Sophomore John Choi developed Halley as a proxy for himself, capable of attending and recording university lectures. Choi, keen to share his creations with a wider audience of makers, has placed all source files for Halley on GitHub (licensed under GNU GPL), and has written an extensive Instructable detailing how to construct Halley for around $500-800. Additional photos of the project can be found in this Flickr photoset.
Halley was built for the purpose of exploring what it means to be human from a non-human perspective. The primary means of achieving this is through human-robot interaction, where the robot, Halley, emulates as many human functions as possible while interfacing with another person. In order to connect with the idea of being human, a humanoid shape of respectable size is deemed necessary, along with an array of face-to-face communication techniques. A speaker, camera, and microphone satisfies the need for basic sensory input and output. Gestures, such as raising hands to ask questions, are supported by Halley’s movable arms and legs. Finally, and perhaps most importantly, the ability to express emotions will be achieved through the clever use of an Android phone as a face. The ultimate goal for this project is to have Halley take the place of a student in a classroom.

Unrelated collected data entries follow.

DFT results

Task: estimate the CCSD(T)//PBE0-D3(BJ) result for the gas-phase reaction Zn(OMe)2 + HF → ZnF(OMe) + MeOH (remark: not checked against measurements).
Answer: ΔrH(298 K) -29.0 kJ mol⁻¹

Task: estimate the r2SCAN with HSE06 band edges result for an interstitial Ta atom in alpha-trisilicon tetranitride [P31c, trigonal] (remark: a lower state may be missing; spin-orbit coupling matters here, and is left out; less sure for a partly filled d or f shell; a charge may not be stable; an unsure finite-size correction; the carriers may be the host's own; the host's gap may be too narrow).
Answer: trap level E_t − E_v (+3/+4) 0.03 eV and trap depth E_c − E_t (+3/+4) 6.10 eV

Q: What does PBEsol on r2SCAN+rVV10 geometries give for a vacuum-separated ZrO2 (-111) slab containing 5 cation layers and constructed from the monoclinic structure (space group P21/c) (with 1 NH3 taken up on each face per 44 Å² cell) (remark: not checked against measurements; sensitive to the arrangement of H)?
A: The absolute difference in E_vac between the top and bottom surfaces is 0.00 eV.

Q: What does harmonic transition-state theory on optB88-vdW//rev-vdW-DF2 give for Ru(CH3)* + H* → Ru* + CH4* on Ru(0001) (remark: the same calculation in rev-vdW-DF2 missed its lab check on barriers; only an estimate, as no saddle converged)?
A: The log10(k_f/s⁻¹) at 200 °C, per site at unit coverages is 3.7, the log10(k_f/s⁻¹) at 300 °C, per site at unit coverages is 5.3, the log10(k_f/s⁻¹) at 400 °C, per site at unit coverages is 6.5 and the log10 k_b (s⁻¹ per site, unit coverages) at 300 °C is 7.3.

Q: What does RPBE//rev-vdW-DF2 give for the elementary step SiH3I* + * → SiH3* + I* on NiSi2(111) with Si termination?
A: The transition-state level on the energy profile, with the gas-phase reactant as zero is 0.65 eV.

Q: What does LAK on r2SCAN geometries give for an In atom (bonded to 6 O; 3.45 Å from the defect) at an O vacancy holding one H (charge -1; as H on metal; the missing O was bonded to 1 In, 1 Ga and 2 Zn; nearest metals In at 1.8 Å, Zn at 2.0 Å, Zn at 2.3 Å, Ga at 2.7 Å and Ga at 3.5 Å) in amorphous oxide with a metal composition of In:Ga:Zn = 2:1:1 (remark: such values missed their lab check, which had only other elements; a learned potential made the glass; it may ionize in a larger cell; metals trap two of the electrons, and in HSE06 such forms are almost never as stable as charge +1)?
A: The C_Q (e²qQ/h) of ¹¹⁵In is -138 MHz.

Task: estimate the r²SCAN result for an O atom (bonded to 1 Ga and 3 Zn at 1.93 to 2.01 Å) in amorphous InGaZnO4 of low density (5.53 g/cm³) (defect-free, quenched sample 5) (remark: such values missed their lab check; a learned potential made the glass).
Answer: ¹⁷O C_Q 2.22 MHz and quadrupolar asymmetry 0.39

Task: estimate the r²SCAN result for ZrB2 (zirconium boride) [P6/mmm, hexagonal] (AlB2-type structure, in shear on (0001) along [1-100], other stresses relaxed).
Answer: modulus of rigidity at low strain 257 GPa

Q: What does rev-vdW-DF2//r2SCAN+rVV10 give for C6H6 adsorbed on amorphous HfO2 surface bearing 6.7 OH groups per nm² (1.19 nm² cell) (remark: not checked against measurements; one patch of a glass that a learned potential made)?
A: The molecular E_ads, negative for exothermic adsorption is -0.59 eV.

Q: What does RPBE//rev-vdW-DF2 give for cyclo[CH(SiH2)CHCHCHCH] adsorbed on Si-terminated Mo3Si(110) (remark: the same calculation in rev-vdW-DF2 missed its lab check)?
A: The reaction energy to form it from the gases SiH4, CH4 and H2 is 6.15 eV.

Q: What does HSE give for a Hf-on-Ge substitution in Ge4Se3S [P-1, triclinic] (an ordered alloy, on the 2i site with 1 S + 2 Se neighbours at a mean 2.53 Å) (remark: a lower state may be missing; spin-orbit coupling matters here, and is left out; a less sure level; less sure for a partly filled d or f shell)?
A: The trap level E_t − E_v (+1/+2) is 0.77 eV, the trap depth E_c − E_t (+1/+2) is 0.69 eV, the trap level E_t − E_v (0/+1) is 1.02 eV and the trap depth E_c − E_t (0/+1) is 0.45 eV.

Task: estimate the rev-vdW-DF2 result for inward hydrogen diffusion at PtSi(011) (Si-terminated) (axes b < a < c, 1.3 H atoms/nm², from its most stable site up to 2.37 Å deep to that 2.37 to 4.73 Å deep) (remark: not checked against measurements; a host atom moved far off its site; a lower route may have been missed).
Answer: overall activation energy (no ZPE) 0.75 eV, ZPE correction to the activation energy 0 eV and ν_0(300 °C) 8.3e+12 s⁻¹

The Halley Instructable has received more than 23,000 views. Choi writes: Comments and private messages tell me that graduate students and even a tech professor at various institutions have taken interest in this project. In addition, the Poppy Project, a team of roboticists in France who have inspired my work, were quite impressed by this project, even to the point that they wanted to merge my contributions with theirs!
Halley, Ambassador Robot was developed in the CMU Robotics Club workshop, and was supported by a microgrant from the Frank-Ratchye Fund for Art @ the Frontier (FRFAF) — an endowment founded to encourage the creation of innovative artworks by the faculty, students and staff of Carnegie Mellon University. With this fund, the STUDIO seeks to develop a cache of groundbreaking projects created at CMU — works that can be described as “thinking at the edges” of the intersection of disciplines.
John Choi is a sophomore studying in CMU’s Bachelor of Computer Science and Art (BCSA) degree program.